The statue of Formby on the Isle of Man
Formby's screen persona influenced Norman Wisdom in the 1950s and Charlie Drake in the following decade, although both these performers used pathos, which Formby avoided

Shortly after Formby's death a small group of fans formed the George Formby Society, which had its inaugural meeting at the Imperial Hotel Blackpool.[216] George Harrison was a fan of Formby, a member of the Society and an advocate of the ukulele.[217] The rest of the Beatleswere also fans—they improvised with ukuleles during the recording breaks on Let It Be[218]—and Formby's influence can be heard in the song "Her Majesty".[219] The Beatles' penultimate song, "Free as a Bird", ends with a slight coda including a strummed ukulele by Harrison and the voice of John Lennon played backwards, saying "Turned out nice again".
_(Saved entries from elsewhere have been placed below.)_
O 10.618 0.938 22.042
O 3.413 5.5 22
Al 2.818 1.911 22.065
Al 5.851 2.504 22.072
O 6.931 4.064 22.057
Al 10.442 4.442 22.149
O 1.384 9.216 22.112
O 9.09 5.697 22.234
O 1.531 3.118 22.384
Al 10.648 10.041 22.516
Al 4.657 6.471 22.749
O 6.225 9.141 22.749
O 7.369 1.674 22.912
Al 8.215 8.451 22.895
Al 6.674 10.935 22.912
Al 8.33 3.123 22.974
Al 2.181 4.65 22.977
O 0.726 5.609 23.062
Al 7.229 5.581 23.099
O 10.004 8.308 23.181
O 8.363 10.226 23.243
O 2.182 0.894 23.337
O 3.988 7.967 23.264
O 10.075 3.174 23.448
Al 2.435 8.774 23.41
Al 0.432 1.812 23.512
O 5.296 2.737 23.97
O 5.494 5.575 23.983
Al 10.911 6.996 23.952
O 7.662 7.151 23.959
O 10.759 10.826 24.243
O 7.958 4.352 24.31
Al 4.989 9.182 24.28
O 2.999 4.138 24.432
O 5.746 10.832 24.508
O 1.472 7.846 24.576
Al 4.761 4.212 24.712
O 3.212 9.761 24.725
Al 9.14 10.499 24.832
Al 2.157 0.448 25.089
Al 5.084 1.428 25.093
O 1.047 2.062 25.3
O 10.257 6.166 25.363
Al 8.877 5.066 25.594
Al 7.403 7.681 25.647
O 5.714 8.288 25.646
O 3.455 1.579 25.701
O 8.546 9.062 25.689
Al 2.324 3.164 25.855
O 8.572 0.636 26.171
Al 2.011 8.447 26.198
O 7.721 6.097 26.443
O 1.443 10.228 26.431
O 4.503 4.351 26.489
O 5.881 2.027 26.567
O 1.853 4.912 26.563
O 9.877 4.229 26.815
O 3.477 7.44 26.758
Al 0.284 5.753 26.922
Al 3.398 5.707 27.064
Al 7.368 1.386 27.168
O 0.811 7.53 27.186
Al 5.189 8.111 27.414
Al 8.229 9.758 27.353
O 2.75 2.893 27.737
Al 4.734 2.87 27.686
O 7.26 8.291 27.677
Al 0.409 10.875 27.729
O 9.939 9.733 27.936
Al 9.677 2.987 28
O 7.965 2.658 28.18
Al 7.619 6.59 28.169
O 7.059 10.894 28.192
O 10.615 1.527 28.339
O 5.66 6.548 28.265
O 4.688 9.433 28.368
O 9.445 6.883 28.514
Al 10.637 8.143 28.473
O 0.522 5.233 28.688
O 4.441 1.354 28.788
O 3.324 5.286 28.847
Al 1.914 4.199 28.864
O 1.793 10.947 28.922
Al 2.709 1.543 28.954
O 5.607 3.783 28.964
Al 5.47 10.754 29.105
O 7.964 5.233 29.302
Al 5.007 5.407 29.422
Al 7.29 3.644 29.537
Al 9.82 5.417 29.622
O 9.907 3.522 29.689
O 1.65 2.701 29.89
O 0.517 8.601 29.895
Al 10.857 2.085 30.185
Al 1.389 9.948 30.36
O 5.797 10.889 30.814
O 0.413 0.445 31.044
O 5.528 5.57 31.039
O 7.538 3.164 31.16
O 10.294 6.023 31.172
H 8.347 8.602 31.169
O 2.649 9.575 31.416
H 3.411 2.891 31.531
O 9.795 1.998 31.89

As of 2014 there are two public statues of Formby. The first, by the Manx artist Amanda Barton, is in Douglas, Isle of Man, and shows him leaning on a lamp-post and dressed in the motorcycle leathers of a TT racer. Barton was also commissioned to provide a second statue for the Lancashire town of Wigan, which was unveiled in September 2007 in the town's Grand Arcade shopping centre.[221]

Formby has been the subject of five biographies as of 2014. In the late 1960s Harry Scott published his reminiscences of Formby, The Fabulous Formby, in 14 issues of The Vellum, the magazine of the George Formby Society;[222][y] John Fisher published George Formby in 1975 before Alan Randall and Ray Seaton published their book in 1974 and David Bret produced George Formby: A Troubled Genius in 1999.[224][225] The last of the five to be published was by Sue Smart and Richard Bothway Howard in 2011, It's Turned Out Nice Again!.[226]There have also been two documentaries on British television, an edition of The South Bank Show in 1992, and Frank Skinner on George Formby in 2011.[227]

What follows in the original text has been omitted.